EXERCISE DIRECTIONS:
Every line in the data below that includes "remark" belongs in the answer, copied as it stands.

====== MATERIAL SHOWN ======

DFT results

formula & symmetry & functional & result \\
\hline
NiAuSn & F-43m & r2SCAN & formation energy per atom -0.1 eV per atom \\
VMnRb₂F₆ & Fm3̄m & r²SCAN with spin–orbit coupling & magnetic polarization J (spin only) 0.16 T \\
Zn₃Rh₂Ti₄ & C2/m & r2SCAN & main component V_zz of the EFG tensor at Rh 7.58 ×10²¹ V/m²; quadrupole asymmetry parameter for rhodium 0.25 \\
Al₇Cu₂Ca₃ & R3̄m & r2SCAN & ε_2 at 3 eV excluding the intraband (Drude) term 13; ε_2 at 5 eV excluding the intraband (Drude) term 4.9 \\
Calculated properties

When HfMgN₂ in Pnma is calculated with GGA-PBEsol, the calculated band gap is 1.50 eV.

When Sc2FeRuIn2 in Amm2 (+3.6% uniaxial strain along [100]) is calculated with HSE (remark: doubtful: the k-points may have missed a band edge, or a crossing of bands), the calculated band gap is 0.75 eV.

We ran PBEsol+DMFT on MoTa₃O₆ in R3 and found that its calculated band gap is 0.00 eV.

We ran HSE on Ga₂InN₃ in I4̄m2 (uniaxially strained by +1.5% along [001]) and found that its calculated band gap is 1.75 eV.

Measurements on unstrained FeSi2 (Cmce) find a band gap of 0.88 eV (thermal gap extrapolated to 0 K, intrinsic resistivity). We ran HSE on alpha-FeSi₂ (biaxial ε∥ = -1.6%, (001) plane) and found that its calculated band gap is 0.00 eV.

We ran DFT-LDA on AgYSe₂ in Pmm2 and found that its calculated band gap is 0.00 eV.

When alpha-Cr₂Ti (biaxial ε∥ = +1.5%, (001) plane) is calculated with HSEsol, the calculated band gap is 0.00 eV.

We ran PBEsol+DMFT on ScMnRhPt in F-43m and found that its calculated band gap is 0.00 eV.

When Sc₄Se₃SCl₄ in Fmm2 (biaxial ε∥ = +1%, (001) plane) is calculated with HSE06+D3(BJ), the calculated band gap is 2.39 eV.

We ran vdW-DF-C09 on Mg2Pb2SnS5 in R3m and found that its calculated band gap is 0.36 eV.

When AgNaF₂ in P2₁/m (uniaxially strained by +2% along [100]) is calculated with GW (G0W0 from HSE06), the calculated band gap is 4.09 eV.

When AlCa₃O in Pm3̄m is calculated with HSE03, the calculated band gap is 0.00 eV.

We ran TPSS on Al₃LiTi₂ in Cmmm and found that its calculated band gap is 0.00 eV.

When AlIn2N3 in Imm2 is calculated with evGW@r2SCAN, the calculated band gap is 1.62 eV.

We ran r2SCAN+SOC on SnNi in P6₃/mmc (uniaxially strained by +0.75% along [0001]) and found that its calculated band gap is 0.00 eV.

When PbCd₃Se₄ in R3m is calculated with r²SCAN, the calculated band gap is 1.35 eV.

In experiments on ZnSe0.5Te0.5 (alloy, F-43m), the band gap is 2.3 eV. When Zn₂SeTe in P4̄m2 is calculated with r²SCAN, the calculated band gap is 1.48 eV.

When Zn₃MgSe₂Te₂ in P3m1 is calculated with GGA-PBEsol, the calculated band gap is 0.68 eV.

We ran sX-LDA on CsCu in Pm-3m and found that its calculated band gap is 0.00 eV.

When Li₃PS₄ in I4̄2m is calculated with HSE, the calculated band gap is 4.04 eV.

We ran HSE on Cd₃BeS₄ in I4̄2m and found that its calculated band gap is 2.72 eV.

When Zn₃AuSc₄ in P4/mmm is calculated with r²SCAN, the calculated band gap is 0.00 eV.

When Mg₃RbCs₂H₉ in R3̄m is calculated with GGA-PBEsol, the calculated band gap is 2.68 eV.

We ran HISS on La₂NaC₃O₉F in P6̄m2 and found that its calculated band gap is 7.05 eV.

When Ni₅Mo in P6̄2m is calculated with HISS, the calculated band gap is 0.00 eV.

When BaZn2PtAu in I4mm is calculated with HSE, the calculated band gap is 0.00 eV.

We ran EV93 on Cd₈S₃SeTe₄ in P3m1 and found that its calculated band gap is 0.69 eV.

We ran HSE on half-Heusler PtMgSb in F4̄3m (biaxial ε∥ = -0.5%, (110) plane) and found that its calculated band gap is 0.00 eV.

When MoBaF₆ in R3̄ is calculated with HSE (remark: doubtful), the calculated band gap is 2.20 eV.

When VMg₃O₄ in P2/c is calculated with r²SCAN, the calculated band gap is 2.15 eV.

When GaFe₂B₂ in P2/m is calculated with PBEsol+DMFT, the calculated band gap is 0.00 eV.

When Si3N4 (P31c) is measured, the optical gap is 5.6 eV (powder, diffuse reflectance edge). We ran GAM on alpha-Si3N4 in P31c and found that its calculated band gap is 5.14 eV.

======

RESULT:
When Sc2FeRuIn2 in Amm2 (+3.6% uniaxial strain along [100]) is calculated with HSE (remark: doubtful: the k-points may have missed a band edge, or a crossing of bands), the calculated band gap is 0.75 eV.
When MoBaF₆ in R3̄ is calculated with HSE (remark: doubtful), the calculated band gap is 2.20 eV.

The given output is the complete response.